While browsing Hacker News, I stumbled upon a blog post by famous Martin Kleppmann. He was criticizing the distributed lock mechanism Redis was using, called Redlock, and arguing that it’s broken. “How can a lock mechanism be broken?” I thought. It should be as simple as locking a resource, CRUDing it, and then releasing the lock back. As it turns out, I was thinking on very simple terms. The reason lies with the lease.

Think about a worker (W1) coming into a data store with the intention of updating an entry. W1 makes a request to acquire a lock on the entry, so no other worker can come and CRUD an outdated version of it. Since there is no lock on the entry at that moment, data stores responds with an OK: W1 locks the entry for a limited amount of time (lease). Then, W1 had to pause due to a stop-the-world event. Kleppmann explains that this may happen due to garbage collectors or some other numerous reasons:

And if you’re feeling smug because your programming language runtime doesn’t have long GC pauses, there are many other reasons why your process might get paused. Maybe your process tried to read an address that is not yet loaded into memory, so it gets a page fault and is paused until the page is loaded from disk.

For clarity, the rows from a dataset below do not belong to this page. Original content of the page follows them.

{"compound": "β-Al₁.₅In₀.₂₅Ga₀.₂₅O₃/β-Al₁.₂₅In₀.₅Ga₀.₂₅O₃ interface (substrate: β-Al₀.₅Ga₁.₅O₃(001))", "method": "an ML model of a dielectric-dependent hybrid with spin–orbit coupling", "remark": "this method failed a lab check", "conduction band offset (second layer relative to the first layer) [eV]": -0.48}
{"compound": "PbZr₀.₅Ti₀.₅O₃/BiAl₀.₅Y₀.₅O₃ interface (substrate: CaZr₀.₇₅Hf₀.₂₅O₃(001))", "method": "an ML model of a dielectric-dependent hybrid with spin–orbit coupling", "remark": "this method failed a lab check", "conduction band offset (second layer relative to the first layer) [eV]": 0.08}
{"compound": "β-Al₀.₅In₀.₅GaO₃/β-AlGaO₃ interface (substrate: β-Ga₂O₃(010))", "method": "an ML model of a dielectric-dependent hybrid with spin–orbit coupling", "remark": "this method failed a lab check", "conduction band offset (second layer relative to the first layer) [eV]": 1.20}
{"compound": "LaScO₃/BaZr₀.₅Sn₀.₅O₃ interface (substrate: NdScO₃(001))", "method": "an ML model of a dielectric-dependent hybrid with spin–orbit coupling", "remark": "this method failed a lab check", "conduction band offset (second layer relative to the first layer) [eV]": 0.01}
{"compound": "SrGeO3/NaTaO3 on KNbO3(001)", "method": "an ML model of a dielectric-dependent hybrid with spin–orbit coupling", "remark": "this method failed a lab check", "conduction band offset (second layer relative to the first layer) [eV]": 1.67}
{"compound": "KTaO₃/KTa₀.₂₅Nb₀.₇₅O₃ interface (substrate: Sr₀.₅Ca₀.₅HfO₃(001))", "method": "an ML model of a dielectric-dependent hybrid with spin–orbit coupling", "remark": "this method failed a lab check", "conduction band offset (second layer relative to the first layer) [eV]": -0.58}
{"compound": "β-Al₁.₅Ga₀.₅O₃/β-Al₁.₂₅Ga₀.₇₅O₃ interface (substrate: β-Ga₂O₃(001))", "method": "an ML model of a dielectric-dependent hybrid with spin–orbit coupling", "remark": "this method failed a lab check", "conduction band offset (second layer relative to the first layer) [eV]": -0.17}
{"compound": "β-Al₁.₂₅In₀.₅Ga₀.₂₅O₃/β-Al₁.₂₅In₀.₂₅Ga₀.₅O₃ interface (substrate: β-Al₀.₇₅Ga₁.₂₅O₃(001))", "method": "an ML model of a dielectric-dependent hybrid with spin–orbit coupling", "remark": "this method failed a lab check", "conduction band offset (second layer relative to the first layer) [eV]": 0.27}
{"compound": "PbTiO₃/Sr₀.₅Pb₀.₅TiO₃ interface (substrate: NdScO₃(001))", "method": "an ML model of a dielectric-dependent hybrid with spin–orbit coupling", "remark": "this method failed a lab check", "conduction band offset (second layer relative to the first layer) [eV]": 0.10}
{"compound": "β-Al₀.₅In₀.₂₅Ga₁.₂₅O₃/β-Al₁.₅In₀.₂₅Ga₀.₂₅O₃ interface (substrate: β-AlIn₀.₂₅Ga₀.₇₅O₃(2̄01))", "method": "an ML model of a dielectric-dependent hybrid with spin–orbit coupling", "remark": "this method failed a lab check", "conduction band offset (second layer relative to the first layer) [eV]": 0.73}
{"compound": "β-In0.25Ga1.75O3/β-Al1.25In0.5Ga0.25O3 on β-Al2S3(010)", "method": "an ML model of a dielectric-dependent hybrid with spin–orbit coupling", "remark": "this method failed a lab check", "conduction band offset (second layer relative to the first layer) [eV]": 0.62}
{"compound": "β-In₀.₅Ga₁.₅O₃/β-AlGaSe₃ interface (substrate: β-Al₀.₂₅Ga₁.₇₅O₃(010))", "method": "an ML model of a dielectric-dependent hybrid with spin–orbit coupling", "remark": "this method failed a lab check", "conduction band offset (second layer relative to the first layer) [eV]": 0.76}
{"compound": "β-Al₁.₅In₀.₅O₃/β-Al₀.₅Ga₁.₅O₃ interface (substrate: β-Al₁.₂₅Ga₀.₇₅O₃(010))", "method": "an ML model of a dielectric-dependent hybrid with spin–orbit coupling", "remark": "this method failed a lab check", "conduction band offset (second layer relative to the first layer) [eV]": -0.22}
{"compound": "KTaO₃/SrHfO₃ interface (substrate: SrTiO₃(001))", "method": "an ML model of a dielectric-dependent hybrid with spin–orbit coupling", "remark": "this method failed a lab check", "conduction band offset (second layer relative to the first layer) [eV]": 2.42}
{"compound": "β-Al₀.₅In₀.₂₅Ga₁.₂₅O₃/β-Al₀.₇₅Ga₁.₂₅O₃ interface (substrate: β-Al₀.₅In₀.₅GaO₃(001))", "method": "an ML model of a dielectric-dependent hybrid with spin–orbit coupling", "remark": "this method failed a lab check", "conduction band offset (second layer relative to the first layer) [eV]": 0.36}
{"compound": "AgTaO3/SrZrO3 on KTa0.75Nb0.25O3(001)", "method": "an ML model of a dielectric-dependent hybrid with spin–orbit coupling", "remark": "this method failed a lab check", "conduction band offset (second layer relative to the first layer) [eV]": 1.68}
{"compound": "β-In₀.₂₅Ga₁.₇₅O₃/β-In₀.₅Ga₁.₅O₃ interface (substrate: β-Al₀.₂₅Ga₁.₇₅O₃(001))", "method": "an ML model of a dielectric-dependent hybrid with spin–orbit coupling", "remark": "this method failed a lab check", "conduction band offset (second layer relative to the first layer) [eV]": -0.19}
{"compound": "Y₀.₅Bi₀.₅Al₀.₂₅In₀.₇₅O₃/SrSnO₃ interface (substrate: PrScO₃(001))", "method": "an ML model of a dielectric-dependent hybrid with spin–orbit coupling", "remark": "this method failed a lab check", "conduction band offset (second layer relative to the first layer) [eV]": -1.24}
{"compound": "Sr0.5Pb0.5SnO3/SrHf0.25Sn0.75O3 on KNbO3(001)", "method": "an ML model of a dielectric-dependent hybrid with spin–orbit coupling", "remark": "this method failed a lab check", "conduction band offset (second layer relative to the first layer) [eV]": 0.97}
{"compound": "β-Al₀.₇₅In₀.₂₅GaO₃/β-Al₁.₂₅In₀.₅Ga₀.₂₅O₃ interface (substrate: β-Al₁.₂₅Ga₀.₇₅O₃(010))", "method": "an ML model of a dielectric-dependent hybrid with spin–orbit coupling", "remark": "this method failed a lab check", "conduction band offset (second layer relative to the first layer) [eV]": -0.18}
{"compound": "Sr₀.₅Pb₀.₅SnO₃/SrHf₀.₇₅Sn₀.₂₅O₃ interface (substrate: BaSnO₃(001))", "method": "an ML model of a dielectric-dependent hybrid with spin–orbit coupling", "remark": "this method failed a lab check", "conduction band offset (second layer relative to the first layer) [eV]": 2.52}
{"compound": "Ba0.5Sr0.5TiO3/KTa0.75Nb0.25O3 on BiAlO3(001)", "method": "an ML model of a dielectric-dependent hybrid with spin–orbit coupling", "remark": "this method failed a lab check", "conduction band offset (second layer relative to the first layer) [eV]": -0.26}
{"compound": "KTaO₃/BaZrO₃ interface (substrate: SrHfO₃(001))", "method": "an ML model of a dielectric-dependent hybrid with spin–orbit coupling", "remark": "this method failed a lab check", "conduction band offset (second layer relative to the first layer) [eV]": 1.41}
{"compound": "KNb₀.₇₅Sb₀.₂₅O₃/La₀.₅Y₀.₅Al₀.₂₅Sc₀.₇₅O₃ interface (substrate: LaAl₀.₇₅In₀.₂₅O₃(001))", "method": "an ML model of a dielectric-dependent hybrid with spin–orbit coupling", "remark": "this method failed a lab check", "conduction band offset (second layer relative to the first layer) [eV]": 3.44}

Maybe your disk is actually EBS, and so reading a variable unwittingly turned into a synchronous network request over Amazon’s congested network. Maybe there are many other processes contending for CPU, and you hit a black node in your scheduler tree. Maybe someone accidentally sent SIGSTOP to the process. Whatever. Your processes will get paused.

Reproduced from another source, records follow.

Properties predicted by machine learning for materials that may not exist.

| compound | space group | case | functional | remark | result |
|---|---|---|---|---|---|
| Cs3Sn2Sb3As | C2, #5 | - | ML-r2SCAN | - | electron effective mass 0.84 m_e |
| Si1−xGex (x = 0.90625)/Si1−xSnx (x = 0.0625) heterostructure grown on InP(001) | - | - | ML-HSE06 + spin-orbit coupling | this method failed a lab check | CBO (Si0.9375Sn0.0625 − Si0.09375Ge0.90625) -0.34 eV |
| AgGeI3 | P2_1/m, #11 | (10-1) surface | ML-r²SCAN+D4 | - | ionization energy 5.89 eV |
| WPt12 | Im-3, #204 | - | ML-r2SCAN | - | predicted bandgap energy 0.00 eV |
| Si | Fm-3m, #225 | neutral point defect Vac_{Si}, in the silicon-rich limit | ML-r2SCAN | - | E_f 3.18 eV |
| In0.625Al0.1875Ga0.1875As/In0.3125Al0.625Ga0.0625As0.375Sb0.625 heterostructure grown on In0.75Al0.25As(001) | - | - | ML-HSE06 + spin-orbit coupling | this method failed a lab check | VBO (In0.625Al0.1875Ga0.1875As − In0.3125Al0.625Ga0.0625As0.375Sb0.625) -0.37 eV |
| glassy Hf12.8Ta8.6Zr6.1Si4.5O68.1 | - | - | ML-r2SCAN | a learned potential made the glass | static k value 16.5 |
| Fe5Co2Ni | P-6m2, #187 | (0001) surface | ML-r2SCAN | - | E_vac − EF 4.78 eV |
| glassy Al31.2Ca7.1Bi6.2O39.9N15.5 | - | - | ML-r²SCAN+rVV10 | a learned potential made the glass | ρ 4.04 g cm⁻³ |
| Ta6Ti3Nb4Sn6Rh5 | P1 | - | ML-r2SCAN | - | plasma frequency ωp 2.15 eV |
| film of MgCl2(0001) (P-3m1) on LaRh(010) (Cmcm) | - | - | ML-r²SCAN+rVV10 | this method failed a lab check | work of separation (WoS) 0.32 J/m^2 |
| MgGeAs2(001) (I-42d) on GaS2(0001) (P6_3/mmc), fit 2 | - | - | ML-r²SCAN+rVV10 with HSE06 band edges | - | VBO (MgGeAs2 − GaS2) 0.38 eV |
| Na2PdSe2 | Cmc2_1, #36 | (310) surface | ML-RPBE | - | energy of hydrogen adsorption with the revised Perdew–Burke–Ernzerhof (RPBE) functional 0.31 eV |
| film of GaN(11-20) (P6_3mc) on HgI2(001) (P4_2/nmc) | - | - | ML-r²SCAN+rVV10 | this method failed a lab check | work of separation (WoS) 0.33 J/m^2 |
| InCrSe3 | Pnma, #62 | - | ML-r2SCAN | - | mh* 1.65 m_e |
| AgRu2(P2O7)2 | P-1 | - | ML-r2SCAN | - | shear modulus μ 40.4 GPa |
| hydrogen in copper at 700 K | - | - | ML-r2SCAN | - | Gibbs free energy of grain boundary segregation -0.20 eV |
| Sr3Y2O5S | P4/mmm, #123 | (111) surface, from the bulk band edges | ML-HSE06 | - | ionization energy 4.09 eV |
| β-Al1.25B0.5Ga0.25O3/β-(AlxGa1−x)2O3 (x = 0.75) heterostructure grown on β-Ga2O3(010) | - | - | an ML model of a dielectric-dependent hybrid + spin-orbit coupling | this method failed a lab check | CBO (β-Al1.5Ga0.5O3 − β-Al1.25B0.5Ga0.25O3) -0.07 eV |
| AgAuGa2O4 | P-6m2, #187 | - | ML-r2SCAN | - | ε∞ (r2SCAN) 6.82 |
| amorphous SiO2/HfO2 gate stack with 75% Ga–25% B oxide dipole layer | - | - | ML-r2SCAN | a learned potential made the glass; this method failed a lab check; the HfO2 is largely crystalline | threshold-voltage change (ΔVTH) 0.097 V |
| K2RbSr3V3O12 | P-1 | - | ML-r²SCAN+U | - | electron effective mass 13.7 m_e |
| RbSc6N8 | Pmc2_1, #26 | - | ML-r2SCAN | - | shear modulus μ 52 GPa |
| Ba2Sr4Zn3Sb6 | P6_3/mmc, #194 | - | ML-r²SCAN+rVV10 | - | predicted bandgap energy 0.29 eV |
| Ca2PtCuAl4 | Amm2, #38 | - | ML-r2SCAN | - | formation energy from the elements -0.63 eV per atom |
| Ag3Lu5O8(OH)2 | P21/c | - | ML-r2SCAN | - | isotopically pure average lattice thermal conductivity at room temperature (r2SCAN, BTE) 3.02 W/m·K |
| amorphous Zr47La28Si25 oxide | - | - | ML-r²SCAN+rVV10 | a learned potential made the glass | elastic modulus (E) 100 GPa |
| Zn0.3125Cd0.125Mg0.5625S0.4375Se0.5625/In0.1875Al0.0625Ga0.75As heterostructure grown on InP(001) | - | - | ML-HSE06 + spin-orbit coupling | this method failed a lab check | CBO (In0.1875Al0.0625Ga0.75As − Zn0.3125Cd0.125Mg0.5625S0.4375Se0.5625) -0.58 eV |
| Rb2Bi2(SeO3)3F2 | Cm, #8 | point defect H_{i}, under the most favorable growth conditions for the defect | ML-r²SCAN with HSE06 band edges | further charges may be stable | formation energy ΔEf with the Fermi level at the center of the bandgap 0.87 eV |
| Mg4In5 | Cmmm, #65 | (110) surface | ML-r²SCAN+rVV10 | - | E_surf 0.68 J/m^2 |
| YPt3(110) (Pm-3m)/Y2SiO5(20-1) (C2/c) contact | - | - | ML-r²SCAN+rVV10 with HSE06 band edges | this method failed a lab check | electron injection barrier 2.71 eV |
| Pt2SnSe6 | C2/m | - | ML-r²SCAN+rVV10 | without LO-TO splitting | top zone-centre optical mode 238 cm-1 |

In the case of such an event, the lock’s timeout (lease) can kick in and release the lock on the entry. At this point, W1 could not finish its job while still thinking it has the lock. At the same time, another worker (W2) comes in for the same entry and acquires the released lock. Now what? Two parallel workers has acquired a lock on the same entry. One is outdated based on the data store’s processes, of course; but there goes the lock mechanism: Your data may get corrupted or the workers may cause system errors when W1 tries to update entry after W2.

Kleppmann’s solution to this broken mechanism is mindblowingly simple: Incremental tokens. Whenever a worker acquires a lock, the data store provides a token with it. Following the same example above, let’s assume W1 comes in first to acquire the lock. The data store leases the lock to W1 with the token 41. Then a stop-the-world event happens to W1 and the lock has been released by the data store due to timeout. Remember that W1 still thinks it has the lock. Then W2 comes in to acquire the lock on the same entry. The data store leases the lock to W2 with the token 42. See? Incremental tokens. W2 finishes processing and requests a write back to the data store with the token 42. The data store accepts, because 42 is the latest token granted. Then the data store releases the lock on the entry. In the meantime, W1 also finishes processing and requests a write back. However, W1’s lock has the token 41. The data store, controlling its own state, rejects this request because the token is outdated. W1 cannot fulfill its job, however the data store keeps intact and consistent while and the system keeps running without crashing. W1 needs to handle the exception here, of course, but that’s not this post’s concern. Brilliantly simple.

PS: Quoting Kleppmann again on the subject of leasing:

The lock has a timeout (i.e. it is a lease), which is always a good idea (otherwise a crashed client could end up holding a lock forever and never releasing it).